Goal of the exercise:
Please print the data that follows, keeping every line exact.
•••
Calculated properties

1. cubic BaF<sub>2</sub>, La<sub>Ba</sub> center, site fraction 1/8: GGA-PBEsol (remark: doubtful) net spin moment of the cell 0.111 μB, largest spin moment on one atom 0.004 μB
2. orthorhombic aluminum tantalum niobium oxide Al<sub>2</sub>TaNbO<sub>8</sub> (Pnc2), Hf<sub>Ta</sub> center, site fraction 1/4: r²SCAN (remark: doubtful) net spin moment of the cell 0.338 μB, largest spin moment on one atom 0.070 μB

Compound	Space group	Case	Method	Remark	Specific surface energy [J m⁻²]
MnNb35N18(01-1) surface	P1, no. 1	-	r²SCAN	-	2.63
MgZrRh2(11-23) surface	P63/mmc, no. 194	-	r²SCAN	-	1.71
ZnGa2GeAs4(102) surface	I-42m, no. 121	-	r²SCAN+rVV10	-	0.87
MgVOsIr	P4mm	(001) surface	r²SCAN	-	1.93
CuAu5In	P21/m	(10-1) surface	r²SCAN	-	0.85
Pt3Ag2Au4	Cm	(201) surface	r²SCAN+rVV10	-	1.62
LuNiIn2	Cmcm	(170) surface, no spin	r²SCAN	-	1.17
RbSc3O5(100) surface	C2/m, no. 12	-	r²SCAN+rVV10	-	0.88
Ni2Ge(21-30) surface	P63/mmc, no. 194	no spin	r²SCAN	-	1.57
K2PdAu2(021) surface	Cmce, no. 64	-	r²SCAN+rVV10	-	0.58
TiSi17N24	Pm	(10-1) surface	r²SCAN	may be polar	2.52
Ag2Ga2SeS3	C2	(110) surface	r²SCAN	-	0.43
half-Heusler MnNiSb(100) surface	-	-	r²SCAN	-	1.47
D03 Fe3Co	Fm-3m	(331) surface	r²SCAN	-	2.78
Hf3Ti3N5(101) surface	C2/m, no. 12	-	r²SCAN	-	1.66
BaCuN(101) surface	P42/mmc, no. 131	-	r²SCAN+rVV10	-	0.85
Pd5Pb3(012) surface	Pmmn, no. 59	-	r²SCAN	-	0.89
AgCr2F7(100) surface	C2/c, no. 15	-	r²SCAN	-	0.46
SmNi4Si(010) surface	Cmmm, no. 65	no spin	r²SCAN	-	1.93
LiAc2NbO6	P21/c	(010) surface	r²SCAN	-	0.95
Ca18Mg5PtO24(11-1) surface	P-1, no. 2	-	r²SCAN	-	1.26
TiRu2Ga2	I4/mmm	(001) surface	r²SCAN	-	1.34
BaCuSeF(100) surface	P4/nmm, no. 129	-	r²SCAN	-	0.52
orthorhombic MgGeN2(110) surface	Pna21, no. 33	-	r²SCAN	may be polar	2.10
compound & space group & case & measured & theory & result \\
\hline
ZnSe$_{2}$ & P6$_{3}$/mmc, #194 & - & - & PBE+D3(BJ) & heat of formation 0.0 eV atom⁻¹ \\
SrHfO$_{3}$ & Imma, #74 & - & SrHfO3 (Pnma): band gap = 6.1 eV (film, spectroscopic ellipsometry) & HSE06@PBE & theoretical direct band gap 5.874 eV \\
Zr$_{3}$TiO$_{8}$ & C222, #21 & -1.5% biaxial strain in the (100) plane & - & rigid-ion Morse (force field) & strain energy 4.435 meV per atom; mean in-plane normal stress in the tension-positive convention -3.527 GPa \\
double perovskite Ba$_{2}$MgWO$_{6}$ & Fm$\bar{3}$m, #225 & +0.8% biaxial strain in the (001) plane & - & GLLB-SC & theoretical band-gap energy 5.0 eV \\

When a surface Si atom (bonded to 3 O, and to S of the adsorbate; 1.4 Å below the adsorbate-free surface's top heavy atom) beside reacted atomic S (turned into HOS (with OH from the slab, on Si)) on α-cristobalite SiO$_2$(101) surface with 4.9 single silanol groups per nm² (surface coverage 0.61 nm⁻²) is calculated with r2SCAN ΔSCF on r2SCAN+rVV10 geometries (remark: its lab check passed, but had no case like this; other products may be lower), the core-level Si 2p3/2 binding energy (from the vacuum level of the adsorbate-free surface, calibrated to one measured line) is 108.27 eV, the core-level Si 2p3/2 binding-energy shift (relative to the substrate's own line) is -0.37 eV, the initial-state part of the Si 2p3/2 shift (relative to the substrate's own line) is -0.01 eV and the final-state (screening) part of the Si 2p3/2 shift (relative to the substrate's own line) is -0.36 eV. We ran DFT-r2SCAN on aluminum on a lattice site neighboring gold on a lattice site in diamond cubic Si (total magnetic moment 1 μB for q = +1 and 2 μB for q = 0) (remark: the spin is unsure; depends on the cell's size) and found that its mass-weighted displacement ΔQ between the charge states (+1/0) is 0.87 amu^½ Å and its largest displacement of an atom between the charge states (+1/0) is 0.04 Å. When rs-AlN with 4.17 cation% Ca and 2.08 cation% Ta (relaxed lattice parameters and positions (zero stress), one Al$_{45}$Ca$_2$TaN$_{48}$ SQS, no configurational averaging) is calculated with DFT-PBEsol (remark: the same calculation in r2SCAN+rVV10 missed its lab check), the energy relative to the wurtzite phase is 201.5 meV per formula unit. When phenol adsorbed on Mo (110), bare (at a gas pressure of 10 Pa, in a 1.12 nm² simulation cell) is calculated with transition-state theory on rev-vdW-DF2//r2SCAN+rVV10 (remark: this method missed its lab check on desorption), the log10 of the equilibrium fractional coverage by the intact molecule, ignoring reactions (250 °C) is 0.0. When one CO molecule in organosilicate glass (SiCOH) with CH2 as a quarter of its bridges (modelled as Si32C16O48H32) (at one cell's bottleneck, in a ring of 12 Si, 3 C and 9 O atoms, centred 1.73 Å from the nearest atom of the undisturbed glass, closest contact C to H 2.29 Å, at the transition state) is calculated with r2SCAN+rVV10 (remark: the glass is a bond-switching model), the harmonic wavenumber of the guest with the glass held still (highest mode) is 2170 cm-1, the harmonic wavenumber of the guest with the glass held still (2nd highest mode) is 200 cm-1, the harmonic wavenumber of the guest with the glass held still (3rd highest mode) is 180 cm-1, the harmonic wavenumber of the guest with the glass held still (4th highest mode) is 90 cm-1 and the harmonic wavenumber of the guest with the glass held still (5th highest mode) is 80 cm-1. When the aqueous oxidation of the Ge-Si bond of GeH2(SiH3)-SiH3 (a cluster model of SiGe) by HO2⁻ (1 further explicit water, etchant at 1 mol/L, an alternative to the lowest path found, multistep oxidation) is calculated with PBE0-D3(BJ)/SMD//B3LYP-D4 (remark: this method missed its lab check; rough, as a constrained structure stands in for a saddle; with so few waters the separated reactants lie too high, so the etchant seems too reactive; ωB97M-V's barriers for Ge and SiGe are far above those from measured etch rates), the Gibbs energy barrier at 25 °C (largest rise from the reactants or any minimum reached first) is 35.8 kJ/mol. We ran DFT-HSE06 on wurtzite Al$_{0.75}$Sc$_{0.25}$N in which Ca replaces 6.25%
•••
Result of the exercise:
Calculated properties

1. cubic BaF<sub>2</sub>, La<sub>Ba</sub> center, site fraction 1/8: GGA-PBEsol (remark: doubtful) net spin moment of the cell 0.111 μB, largest spin moment on one atom 0.004 μB
2. orthorhombic aluminum tantalum niobium oxide Al<sub>2</sub>TaNbO<sub>8</sub> (Pnc2), Hf<sub>Ta</sub> center, site fraction 1/4: r²SCAN (remark: doubtful) net spin moment of the cell 0.338 μB, largest spin moment on one atom 0.070 μB

Compound	Space group	Case	Method	Remark	Specific surface energy [J m⁻²]
MnNb35N18(01-1) surface	P1, no. 1	-	r²SCAN	-	2.63
MgZrRh2(11-23) surface	P63/mmc, no. 194	-	r²SCAN	-	1.71
ZnGa2GeAs4(102) surface	I-42m, no. 121	-	r²SCAN+rVV10	-	0.87
MgVOsIr	P4mm	(001) surface	r²SCAN	-	1.93
CuAu5In	P21/m	(10-1) surface	r²SCAN	-	0.85
Pt3Ag2Au4	Cm	(201) surface	r²SCAN+rVV10	-	1.62
LuNiIn2	Cmcm	(170) surface, no spin	r²SCAN	-	1.17
RbSc3O5(100) surface	C2/m, no. 12	-	r²SCAN+rVV10	-	0.88
Ni2Ge(21-30) surface	P63/mmc, no. 194	no spin	r²SCAN	-	1.57
K2PdAu2(021) surface	Cmce, no. 64	-	r²SCAN+rVV10	-	0.58
TiSi17N24	Pm	(10-1) surface	r²SCAN	may be polar	2.52
Ag2Ga2SeS3	C2	(110) surface	r²SCAN	-	0.43
half-Heusler MnNiSb(100) surface	-	-	r²SCAN	-	1.47
D03 Fe3Co	Fm-3m	(331) surface	r²SCAN	-	2.78
Hf3Ti3N5(101) surface	C2/m, no. 12	-	r²SCAN	-	1.66
BaCuN(101) surface	P42/mmc, no. 131	-	r²SCAN+rVV10	-	0.85
Pd5Pb3(012) surface	Pmmn, no. 59	-	r²SCAN	-	0.89
AgCr2F7(100) surface	C2/c, no. 15	-	r²SCAN	-	0.46
SmNi4Si(010) surface	Cmmm, no. 65	no spin	r²SCAN	-	1.93
LiAc2NbO6	P21/c	(010) surface	r²SCAN	-	0.95
Ca18Mg5PtO24(11-1) surface	P-1, no. 2	-	r²SCAN	-	1.26
TiRu2Ga2	I4/mmm	(001) surface	r²SCAN	-	1.34
BaCuSeF(100) surface	P4/nmm, no. 129	-	r²SCAN	-	0.52
orthorhombic MgGeN2(110) surface	Pna21, no. 33	-	r²SCAN	may be polar	2.10
compound & space group & case & measured & theory & result \\
\hline
ZnSe$_{2}$ & P6$_{3}$/mmc, #194 & - & - & PBE+D3(BJ) & heat of formation 0.0 eV atom⁻¹ \\
SrHfO$_{3}$ & Imma, #74 & - & SrHfO3 (Pnma): band gap = 6.1 eV (film, spectroscopic ellipsometry) & HSE06@PBE & theoretical direct band gap 5.874 eV \\
Zr$_{3}$TiO$_{8}$ & C222, #21 & -1.5% biaxial strain in the (100) plane & - & rigid-ion Morse (force field) & strain energy 4.435 meV per atom; mean in-plane normal stress in the tension-positive convention -3.527 GPa \\
double perovskite Ba$_{2}$MgWO$_{6}$ & Fm$\bar{3}$m, #225 & +0.8% biaxial strain in the (001) plane & - & GLLB-SC & theoretical band-gap energy 5.0 eV \\

When a surface Si atom (bonded to 3 O, and to S of the adsorbate; 1.4 Å below the adsorbate-free surface's top heavy atom) beside reacted atomic S (turned into HOS (with OH from the slab, on Si)) on α-cristobalite SiO$_2$(101) surface with 4.9 single silanol groups per nm² (surface coverage 0.61 nm⁻²) is calculated with r2SCAN ΔSCF on r2SCAN+rVV10 geometries (remark: its lab check passed, but had no case like this; other products may be lower), the core-level Si 2p3/2 binding energy (from the vacuum level of the adsorbate-free surface, calibrated to one measured line) is 108.27 eV, the core-level Si 2p3/2 binding-energy shift (relative to the substrate's own line) is -0.37 eV, the initial-state part of the Si 2p3/2 shift (relative to the substrate's own line) is -0.01 eV and the final-state (screening) part of the Si 2p3/2 shift (relative to the substrate's own line) is -0.36 eV. We ran DFT-r2SCAN on aluminum on a lattice site neighboring gold on a lattice site in diamond cubic Si (total magnetic moment 1 μB for q = +1 and 2 μB for q = 0) (remark: the spin is unsure; depends on the cell's size) and found that its mass-weighted displacement ΔQ between the charge states (+1/0) is 0.87 amu^½ Å and its largest displacement of an atom between the charge states (+1/0) is 0.04 Å. When rs-AlN with 4.17 cation% Ca and 2.08 cation% Ta (relaxed lattice parameters and positions (zero stress), one Al$_{45}$Ca$_2$TaN$_{48}$ SQS, no configurational averaging) is calculated with DFT-PBEsol (remark: the same calculation in r2SCAN+rVV10 missed its lab check), the energy relative to the wurtzite phase is 201.5 meV per formula unit. When phenol adsorbed on Mo (110), bare (at a gas pressure of 10 Pa, in a 1.12 nm² simulation cell) is calculated with transition-state theory on rev-vdW-DF2//r2SCAN+rVV10 (remark: this method missed its lab check on desorption), the log10 of the equilibrium fractional coverage by the intact molecule, ignoring reactions (250 °C) is 0.0. When one CO molecule in organosilicate glass (SiCOH) with CH2 as a quarter of its bridges (modelled as Si32C16O48H32) (at one cell's bottleneck, in a ring of 12 Si, 3 C and 9 O atoms, centred 1.73 Å from the nearest atom of the undisturbed glass, closest contact C to H 2.29 Å, at the transition state) is calculated with r2SCAN+rVV10 (remark: the glass is a bond-switching model), the harmonic wavenumber of the guest with the glass held still (highest mode) is 2170 cm-1, the harmonic wavenumber of the guest with the glass held still (2nd highest mode) is 200 cm-1, the harmonic wavenumber of the guest with the glass held still (3rd highest mode) is 180 cm-1, the harmonic wavenumber of the guest with the glass held still (4th highest mode) is 90 cm-1 and the harmonic wavenumber of the guest with the glass held still (5th highest mode) is 80 cm-1. When the aqueous oxidation of the Ge-Si bond of GeH2(SiH3)-SiH3 (a cluster model of SiGe) by HO2⁻ (1 further explicit water, etchant at 1 mol/L, an alternative to the lowest path found, multistep oxidation) is calculated with PBE0-D3(BJ)/SMD//B3LYP-D4 (remark: this method missed its lab check; rough, as a constrained structure stands in for a saddle; with so few waters the separated reactants lie too high, so the etchant seems too reactive; ωB97M-V's barriers for Ge and SiGe are far above those from measured etch rates), the Gibbs energy barrier at 25 °C (largest rise from the reactants or any minimum reached first) is 35.8 kJ/mol. We ran DFT-HSE06 on wurtzite Al$_{0.75}$Sc$_{0.25}$N in which Ca replaces 6.25%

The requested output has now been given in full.